§ INSTRUCTIONS FOR THE TASK:
From the Guadeloupe villages text below, list every activity that the sentence beginning "People also come here" says visitors come to do.

§ STUDY TEXT:
===

The 10 most beautiful villages in Guadeloupe

Basse Terre

Planning a holiday in the Caribbean? Here’s our selection of the 10 most beautiful villages in Guadeloupe, in the French West Indies!

There’s nothing like living to the rhythm of the villages of Guadeloupe to plunge you into the heart of the Caribbean! Made up of seven magnificent islands, the French archipelago of Guadeloupe seduces visitors with its unspoilt nature and vibrant Creole atmosphere.

People also come here to laze on the warm sand, to climb the Soufrière volcano, and to enjoy the lively, tropical atmosphere of the small Caribbean towns. Follow our selection of the most beautiful villages and get ready for a wonderful stay in the Caribbean!

1. Deshaies


Photo credit: Shutterstock – OkFoto

Start your tour of Guadeloupe’s villages with Deshaies. A small fishing village on the shores of the Caribbean Sea in Basse-Terre, it encapsulates all the charm of the French West Indies. Admire the colorful wooden houses, taste coconut and old rum on the terraces, and enjoy the proximity of heavenly beaches.

One of the village’s major attractions is its botanical garden. Located in the former Coluche estate, just before Grande-Anse beach, this must-see park in Guadeloupe gives visitors a close-up view of the archipelago’s flora and fauna.

===

§ EXERCISE DATA:
0.68 Å from a 7-fold site of Hf, with 4 O at 2.06 to 2.28 Å, 1 S at 2.44 Å and 1 Hf at 2.80 Å. A 3-fold site of O is empty, 1.27 Å from the S and 1.46 Å from the Ta. Those two atoms are 2.44 Å apart. Its largest moments, in μB, are 0.52 on Ta.", "energy_eV": {"HSE06": 5481.244}, "of_which_Kumagai_Oba_correction_eV": 1.332}, {"method": "HSE06", "charge": -5, "stable_for_fermi_levels_eV": null, "net_spin_μB": 0, "structure": "One S lies between the sites, with 3 Hf at 2.34 to 2.55 Å, 1 Ta at 2.47 Å and 7 O at 2.68 to 3.00 Å. One Ta lies 0.72 Å from a 7-fold site of Hf, with 4 O at 2.09 to 2.32 Å, 1 S at 2.47 Å and 2 Hf at 2.76 to 2.82 Å. A 3-fold site of O is empty, 1.29 Å from the S and 1.42 Å from the Ta. Those two atoms are 2.47 Å apart. Of the host's other atoms, these have drawn apart: Hf–O from 2.14 to 2.79 Å.", "energy_eV": {"HSE06": 5487.447}, "of_which_Kumagai_Oba_correction_eV": 2.051}], "search": {"charges_tried": [-5, -4, -3, -2, -1, 0, 1, 2, 3, 4, 5, 6, 7, 8], "r2SCAN_relaxations_in_the_small_cell": 795, "r2SCAN_relaxations_in_the_main_cell": 118, "HSE06_relaxations": 65}, "host_crystal": {"lattice": "relaxed in r²SCAN", "primitive_cell_Å": ["5.1140 0.0000 -0.0063", "0.0000 5.1815 0.0000", "-0.8642 0.0000 5.2243"], "atoms_Å": ["Hf 0.8923 0.2168 1.5230", "Hf 3.3574 4.9648 3.6950", "Hf 3.7896 2.8075 1.0828", "Hf 0.4602 2.3740 4.1351", "O -0.1845 3.8465 2.7241", "O 4.4343 1.3350 2.4938", "O 4.0022 1.2557 5.1060", "O 0.2476 3.9258 0.1120", "O 1.6318 0.8613 3.4243", "O 2.6180 4.3202 1.7937", "O 2.1859 3.4521 4.4058", "O 2.0639 1.7294 0.8121"], "static_permittivity_in_r2SCAN_xx_yy_zz": [19.8, 18.3, 15.0], "supercells": {"small": {"atoms": 96, "nearest_image_Å": 10.6}, "main": {"atoms": 144, "nearest_image_Å": 12.4, "matrix": [[-1, 2, -1], [1, 2, 1], [2, -1, -1]], "k_point": [0.23, -0.23, -0.208]}, "large": {"atoms": 288, "nearest_image_Å": 15.9}}}, "notes_on_the_results": {"notes_with_values_in_HSE06_unless_they_name_another_method": ["S_O–Ta_Hf(+7) has more of the host's atoms off their sites than at +1, so its further carriers may be held by the rearranged host as much as by the defect.", "S_O–Ta_Hf(+7) has a charge correction of 4.4 eV, so its energy is less sure.", "S_O–Ta_Hf(+7) fits a point charge poorly, so its correction may be off by 0.3 eV, by a rough estimate.", "S_O–Ta_Hf(+5) fits a point charge poorly, so its correction may be off by 0.2 eV, by a rough estimate.", "S_O–Ta_Hf(-2) has more electrons than such parts usually hold, near the conduction band, so some may be the host's own.", "S_O–Ta_Hf(+5) has a state in which atoms of the host have joined or left their sites, which isn't counted, whether the host or a guest holds the further holes. It would lie under the less positive charges for a Fermi level below 1.64 eV. The state that is given lies 0.67 eV above it.", "S_O–Ta_Hf(+7) has a state in which atoms of the host have joined or left their sites, which isn't counted, whether the host or a guest holds the further holes. It would lie under the less positive charges for a Fermi level below 1.06 eV. The state that is given lies 0.50 eV above it.", "S_O(+8) moves, in r²SCAN, by -0.21 eV in the large cell, so its energy isn't converged with the size.", "S_O(+8) has a charge correction of 6.5 eV, so its energy is less sure.", "S_O(+8) fits a point charge poorly, so its correction may be off by 0.3 eV, by a rough estimate.", "S_O(+6) has more of the host's atoms off their sites than at 0, so its further carriers may be held by the rearranged host as much as by the defect.", "S_O(+6) has a charge correction of 3.7 eV, so its energy is less sure.", "S_O(+6) fits a point charge poorly, so its correction may be off by 0.2 eV, by a rough estimate.", "S_O(+6) has a state in which atoms of the host have joined or left their sites, which isn't counted, whether the host or a guest holds the further holes. It would lie under the less positive charges for a Fermi level below 1.60 eV. The state that is given lies 1.44 eV above it.", "The search of S_O–Ta_Hf went no further than +8, its own limit, though its parts alone reach +9 in all, so near the valence band a level may be missing and the binding too weak.", "In HSE06 the host traps a hole by itself, 0.10 eV from the band's edge, so a further one that a defect holds no more than 0.05 eV deeper isn't counted."]}, "run_times": ["search of many r²SCAN relaxations, four at a time, in the small cell, 17 runs (96 atoms): 2,020 to 4,240 s each on 16 vCPUs (AMD EPYC).", "r²SCAN relaxation, in the main cell, 127 runs: 79 to 808 s each on 8 vCPUs (AMD EPYC, Intel Xeon).", "HSE06 band edges, in the primitive cell (12 atoms): 17 s on 32 vCPUs (AMD EPYC).", "r²SCAN band edges, in the primitive cell, 2 runs (12 atoms): 8 to 42 s each on 32 vCPUs (AMD EPYC).", "HSE06 relaxation, in the main cell, 66 runs: 7 to 35 s each on one H100.", "r²SCAN relaxation, in the large cell: 94 s on 32 vCPUs (AMD EPYC).", "r²SCAN relaxation, in the large cell, 9 runs: 7 to 16 s each on one H100.", "PBE0 relaxation, in the main cell, 10 runs: 6 to 22 s each on one H100.", "PBE0 band edges, in the primitive cell (12 atoms): 15 s on 32 vCPUs (AMD EPYC)."]}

===

§ TASK ANSWER:
- Laze on the warm sand
- Climb the Soufrière volcano
- Enjoy the lively, tropical atmosphere of the small Caribbean towns